A History Grad student at American University

3 responses to ““How Sleep the Brave Who Sink to Rest””

  1. drdankerr says :

    Excellent project!!

  2. David Lockmiller says :

    I was reading recently from F. B. Carpenter’s book “The Inner Life of Abraham Lincoln, Six Months at the White House” (p. 224) the two poetry quotes by Lincoln to the women at the Soldiers’ Home cemetery and wanted to know who was the poet and the name of the poem from which Lincoln quoted. I was able to find the first two lines with a Google book search: “How Sleep the Brave” by William Collins (1746). But a similar search for the second two lines which Lincoln “afterwards quoted” —

    “And women o’er the graves shall weep,
    Where nameless heroes calmly sleep.”

    – I could not find either the name of the poet or the poem.

    Is it possible that Lincoln himself became the anonymous poet in that moment, in that place, in the fall of 1864?

    The complete narrative from one of the women’s story in the San Francisco Bulletin, as written by Carpenter at pages 223-24, reads as follows:

    The ‘Home’ only admitted soldiers of the regular army; but in the graveyard near at hand there are numberless graves – some without a spear of grass to hide their newness – that hold the bodies of volunteers.

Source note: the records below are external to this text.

Simulation summary

HSE06+D3(BJ) gives C31H16Br2N9 [P-1, #2] (at 1.5 GPa) (remark: doubtful: the cell isn't fully relaxed) a volume of 10.9 Å3/atom. Experiment gives C31H16Br2N9 (P-1) at ambient pressure a volume of 12.22 Å³/atom (293 K, diffraction).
First-principles data

| Formula | Space group | System | Functional | Result | observed |
|---|---|---|---|---|---|
| barium strontium titanium oxide Ba₂SrTi₃O₉ | Cm, no. 8 | +0.75% (001) biaxial strain | PBEsol | lattice constant a 5.664 Å; lattice constant b 16.94 Å; lattice constant c 3.927 Å; density 5.727 g/cm³; mean distance to the nearest neighbour 2.063 Å; shortest distance from Ba to its first shell of neighbours 2.753 Å | - |
| strontium hafnium tin oxide Sr₂HfSnO₆ | P4/m, no. 83 | -1% (001) biaxial strain | PBEsol | lattice constant a 5.638 Å; lattice constant c 4.164 Å; density 7.131 g/cm³; mean distance to the nearest neighbour 2.157 Å; shortest distance from Sr to its first shell of neighbours 2.599 Å; longest distance from Sr to its first shell of neighbours 2.819 Å | - |
| NaCl-type tin(II) sulfide | - | - | PBEsol | lattice constant a 5.731 Å; density 5.320 g/cm³; mean distance to the nearest neighbour 2.866 Å; shortest distance from S to its first shell of neighbours 2.866 Å; longest distance from S to its first shell of neighbours 2.866 Å | a = 5.8 Å (diffraction); SnS (herzenbergite, Pnma): density = 5.197 g/cm³ (calculated from X-ray cell) |
| cubic perovskite potassium magnesium trifluoride | Pm-3m, no. 221 | - | PBE | lattice constant a 4.046 Å; density 3.019 g/cm³; mean distance to the nearest neighbour 2.191 Å; shortest distance from Mg to its first shell of neighbours 2.023 Å; longest distance from Mg to its first shell of neighbours 2.023 Å | a = 3.973 Å (perovskite, cubic or pseudocubic perovskite cell), density = 3.188 g/cm³ (cubic perovskite, 293 K, X-ray density) |
| BiSbTe₃ | - | free-standing 2D crystal | PBE | lattice constant a 4.370 Å; mean distance to the nearest neighbour 3.081 Å; height between the outermost atoms 7.496 Å | - |
| strontium calcium fluoride SrCaF₄ | P4/mmm, no. 123 | - | PBE | lattice constant a 4.018 Å; lattice constant c 5.717 Å; density 3.664 g/cm³; mean distance to the nearest neighbour 2.440 Å | - |
| Ca5OSe4 | I4/mmm | at 2 GPa | PBEsol | lattice constant a 4.019 Å; lattice constant c 27.80 Å; density 3.935 g/cm³; mean distance to the nearest neighbour 2.651 Å; shortest distance from Se to its first shell of neighbours 2.698 Å; longest distance from Se to its first shell of neighbours 3.078 Å | - |
| potassium lanthanum vanadium oxide KLa₂VO₆ | C2/m, no. 12 | - | PBE+U | lattice constant a 12.67 Å; lattice constant b 5.728 Å; lattice constant c 8.838 Å; β of the conventional cell 105.7 ° | - |
| Mo₂SeTe₃ | P3m1, no. 156 | -1.2% (0001) biaxial strain | rev-vdW-DF2 | lattice constant a 3.434 Å; lattice constant c 13.88 Å; density 7.660 g/cm³; mean distance to the nearest neighbour 2.664 Å; shortest distance from Te to its first shell of neighbours 2.713 Å; longest distance from Te to its first shell of neighbours 2.724 Å | - |
| Ge₅C₇ | Cm, no. 8 | -2.25% (010) biaxial strain | r²SCAN | lattice constant a 13.16 Å; lattice constant b 2.879 Å; lattice constant c 7.637 Å; density 5.216 g/cm³; mean distance to the nearest neighbour 1.741 Å; shortest distance from C to its first shell of neighbours 1.336 Å | - |
| hafnium tin sulfide HfSnS₄ | P3m1, no. 156 | - | PBE+D3(BJ) | lattice constant a 3.635 Å; lattice constant c 11.67 Å; density 5.289 g/cm³; mean distance to the nearest neighbour 2.560 Å; shortest distance from Hf to its first shell of neighbours 2.547 Å; longest distance from Hf to its first shell of neighbours 2.548 Å | - |
| cadmium zinc oxide CdZn₂O₃ | Imm2, no. 44 | - | PBEsol | lattice constant a 3.312 Å; lattice constant b 10.04 Å; lattice constant c 4.741 Å; density 6.131 g/cm³; mean distance to the nearest neighbour 2.006 Å; shortest distance from Zn to its first shell of neighbours 1.964 Å | - |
Simulation summary

An O atom (bonded to 3 In and 1 Ga; 2.65 Å from the defect) at an O vacancy (charge 0; the missing O was bonded to 2 In and 1 Ga; nearest metals Ga at 1.6 Å, In at 1.7 Å, In at 2.5 Å, In at 3.5 Å and In at 3.5 Å) in a-InGaZnO4 obtained at a quenching rate of 270 K ps⁻¹ was studied in LAK on r2SCAN geometries (remark: such values missed their lab check; a learned potential made the glass), where its electric quadrupole coupling constant C_Q of the O-17 nucleus equals 2.75 MHz.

At the DFT (PBEsol) level, Cs2PbSnBr4Cl2 (space group I4/mmm) shows a volume per atom of 37.6 A^3/atom.
According to PET-OMAD-S+D3(BJ) (machine-learned potential), Bi2Te3 (space group R-3m) has a volume per atom of 31.5 A^3/atom. In experiments on it, the volume is 33.95 Å³/atom (diffraction).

First-principles data

Ir8O3Sn3Ti13 in R-3m, no. 166; r2SCAN; modulus of elasticity in shear 74 GPa; Young's modulus 198 GPa
CaPd7 in P63/mmc, no. 194; r2SCAN; modulus of elasticity in shear 43 GPa; Young's modulus 118 GPa
Ba2Ni2PSn in Cmc21, no. 36; r2SCAN; modulus of elasticity in shear 23 GPa; Young's modulus 61 GPa
BiSc2SbO6 in R3; r2SCAN; modulus of elasticity in shear 38 GPa; Young's modulus 88 GPa
Cs2Ga2Se3Te in P1, no. 1; r2SCAN; modulus of elasticity in shear 5 GPa; Young's modulus 14 GPa
Co3NaO6 in C2/m, no. 12; r2SCAN+U+rVV10; modulus of elasticity in shear 45 GPa; Young's modulus 114 GPa
Al2BeC2 in P-4m2, no. 115; r2SCAN; modulus of elasticity in shear 143 GPa; Young's modulus 335 GPa
H6K3O6Yb in C2/c, no. 15; r2SCAN; modulus of elasticity in shear 13 GPa; Young's modulus 34 GPa
AlCu4Ni7 in Pmmm, no. 47; r2SCAN; modulus of elasticity in shear 82 GPa; Young's modulus 216 GPa
BaCaSn in Pnma; r2SCAN; modulus of elasticity in shear 20 GPa; Young's modulus 48 GPa
CaPoO3 in R3c; r2SCAN; modulus of elasticity in shear 14 GPa; Young's modulus 39 GPa
GeIrO4 in Cmmm, no. 65; r2SCAN; modulus of elasticity in shear 117 GPa; Young's modulus 306 GPa
K3PO4 in Pnma; r2SCAN; modulus of elasticity in shear 21 GPa; Young's modulus 55 GPa
Ga2SeTe in R3m, no. 160; r2SCAN; modulus of elasticity in shear 14 GPa; Young's modulus 33 GPa
Al2CuO12Si4 in P-1, no. 2; r2SCAN+U+rVV10; modulus of elasticity in shear 42 GPa; Young's modulus 101 GPa
lanthanum pentaphosphate in P21/c, no. 14; r2SCAN; modulus of elasticity in shear 34 GPa; Young's modulus 83 GPa
CuO2Pd in Pmmm, no. 47; r2SCAN; modulus of elasticity in shear 29 GPa; Young's modulus 82 GPa
InPtSn in F-43m, no. 216; r2SCAN+rVV10; modulus of elasticity in shear 34 GPa; Young's modulus 93 GPa
Sc3SeTe3 in I4132, no. 214; r2SCAN+rVV10; modulus of elasticity in shear 37 GPa; Young's modulus 89 GPa
CoSnGe in F-43m; r2SCAN; modulus of elasticity in shear 35 GPa; Young's modulus 97 GPa
Ca3Sn2O7 in Amm2; r2SCAN; modulus of elasticity in shear 55 GPa; Young's modulus 147 GPa
Hf3Si in P42/n; r2SCAN; modulus of elasticity in shear 74 GPa; Young's modulus 187 GPa
In2N5Ti4V2 in P-3m1, no. 164; r2SCAN; modulus of elasticity in shear 123 GPa; Young's modulus 303 GPa
Na2O12SrV4 in P4/nbm, no. 125; r2SCAN; modulus of elasticity in shear 26 GPa; Young's modulus 66 GPa
C15 Co2Hf; r2SCAN; modulus of elasticity in shear 90 GPa; Young's modulus 232 GPa
Mn6Ni16Si7 in Fm-3m; r2SCAN; modulus of elasticity in shear 93 GPa; Young's modulus 238 GPa [experiment: Young's modulus = 220 GPa (polycrystal, Berkovich nanoindentation)]
BaGeLi2S4 in I-42m, no. 121; r2SCAN; modulus of elasticity in shear 23 GPa; Young's modulus 58 GPa
Bi2Cs2HgIn in Ibam, no. 72; r2SCAN+rVV10; modulus of elasticity in shear 7 GPa; Young's modulus 18 GPa
4H-SnS2 in P63mc; r2SCAN+rVV10; modulus of elasticity in shear 23 GPa; Young's modulus 57 GPa
Al2AsRb3Se3 in Pnma, no. 62; r2SCAN+rVV10; modulus of elasticity in shear 12 GPa; Young's modulus 30 GPa
LiS2Sb in Pnma, no. 62; r2SCAN+D4; modulus of elasticity in shear 16 GPa; Young's modulus 43 GPa
Ag5CuHg2Pd8 in C2/m, no. 12; r2SCAN; modulus of elasticity in shear 38 GPa; Young's modulus 103 GPa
At the r2SCAN level, a (10-10)-oriented ScCl<sub>3</sub> surface [P-31m, no. 162] shows a specific surface energy of 0.29 J/m2. According to r2SCAN, a (211)-oriented AcCoC<sub>2</sub> surface [Amm2, no. 38] (nonmagnetic calculation) has a specific surface energy of 1.36 J/m2. At the r2SCAN+rVV10 level, the (130) surface of Ba2Ag5Sn3 [Ibam] shows a specific surface energy of 0.84 J/m2. According to r2SCAN, the (011) surface of W3Mn3B4 [Amm2] has a specific surface energy of 2.94 J/m2. According to r2SCAN+rVV10, a (105)-oriented Ca<sub>2</sub>GdO<sub>3</sub> surface [Immm, no. 71] has a specific surface energy of 0.91 J/m2. According to r2SCAN, the (221) surface of Lu2Au2Sn [P4/mbm] has a specific surface energy of 1.18 J/m2. At the PBEsol level, a (123)-oriented Co<sub>5</sub>Al<sub>6</sub> surface [Immm, no. 71] (nonmagnetic calculation) shows a specific surface energy of 2.24 J/m2. According to r2SCAN+rVV10, the (010) surface of CdTa2O6 [Pbcn] has a specific surface energy of 1.26 J/m2. According to r2SCAN, the (013) surface of Ag2ZnScF7 [Imm2] has a specific surface energy of 0.53 J/m2. According to r2SCAN, a (101)-oriented BaY<sub>2</sub>S<sub>4</sub> surface [Pnma, no. 62] has a specific surface energy of 0.75 J/m2. According to r2SCAN, a (201)-oriented Nb<sub>36</sub>PtSi<sub>23</sub> surface [Pmm2, no. 25] has a specific surface energy of 2.41 J/m2. At the r2SCAN level, a (111)-oriented Sc<sub>11</sub>Ir<sub>4</sub> surface [Fm-3m, no. 225] shows a specific surface energy of 1.48 J/m2. According to r2SCAN, a (111)-oriented ScNi<sub>27</sub>Si<sub>26</sub> surface [Pm-3m, no. 221] (nonmagnetic calculation) (remark: perhaps lowered by a distortion) has a specific surface energy of 0.63 J/m2. According to r2SCAN, a (001)-oriented Sm(IO<sub>3</sub>)<sub>3</sub> surface [P2<sub>1</sub>/c, no. 14] has a specific surface energy of 0.40 J/m2. According to r2SCAN, the (321) surface of Cr3Ir [Pm-3n] has a specific surface energy of 2.45 J/m2. According to PBEsol, the (11-20) surface of Nb3AsTe3 [P63/m] has a specific surface energy of 1.03 J/m2.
First-principles data

Task: estimate the r²SCAN+rVV10 result for Fr2TaI6 (space group I4/mmm).
Answer: Curie Weiss temperature -27 K

Task: estimate the r²SCAN+U result for NiCd2F6 (space group P4_2/mnm, #136).
Answer: Curie Weiss temperature -1.7 K

Q: What does r²SCAN+U+rVV10 give for CrTlNa2Br6 (space group R3, #146)?
A: The Curie Weiss temperature is -0.19 K.

Task: estimate the r2SCAN meta-GGA result for InLa6Si2 (space group Immm, #71).
Answer: Curie Weiss temperature 21 K

Task: estimate the r2SCAN meta-GGA result for IrCuSrO6 (space group C2, #5).
Answer: Curie Weiss temperature -25 K

Q: What does r2SCAN meta-GGA give for Tc2NaCs3O8 (space group C2/m, #12)?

    While we stood in the soft evening air, watching the faint trembling of the long tendrils of waving willow, and feeling the dewy coolness that that was flung out by the old oaks above us, Mr. Lincoln joined us, and stood silent, too, taking in the scene,

    “How sleep the brave, who sink to rest
    By all their country’s wishes blest,” –
    he said, softly.

    There was something so touching in the picture opened before us, — the nameless graves, the solemn quiet, the tender twilight air, but more particularly our own feminine disposition to be easily melted, I suppose, — that it made us cry as if we stood beside the tomb of our own dead, and gave point to the lines which he afterwards quoted:

    “And women o’er the graves shall weep,
    Where nameless heroes calmly sleep.”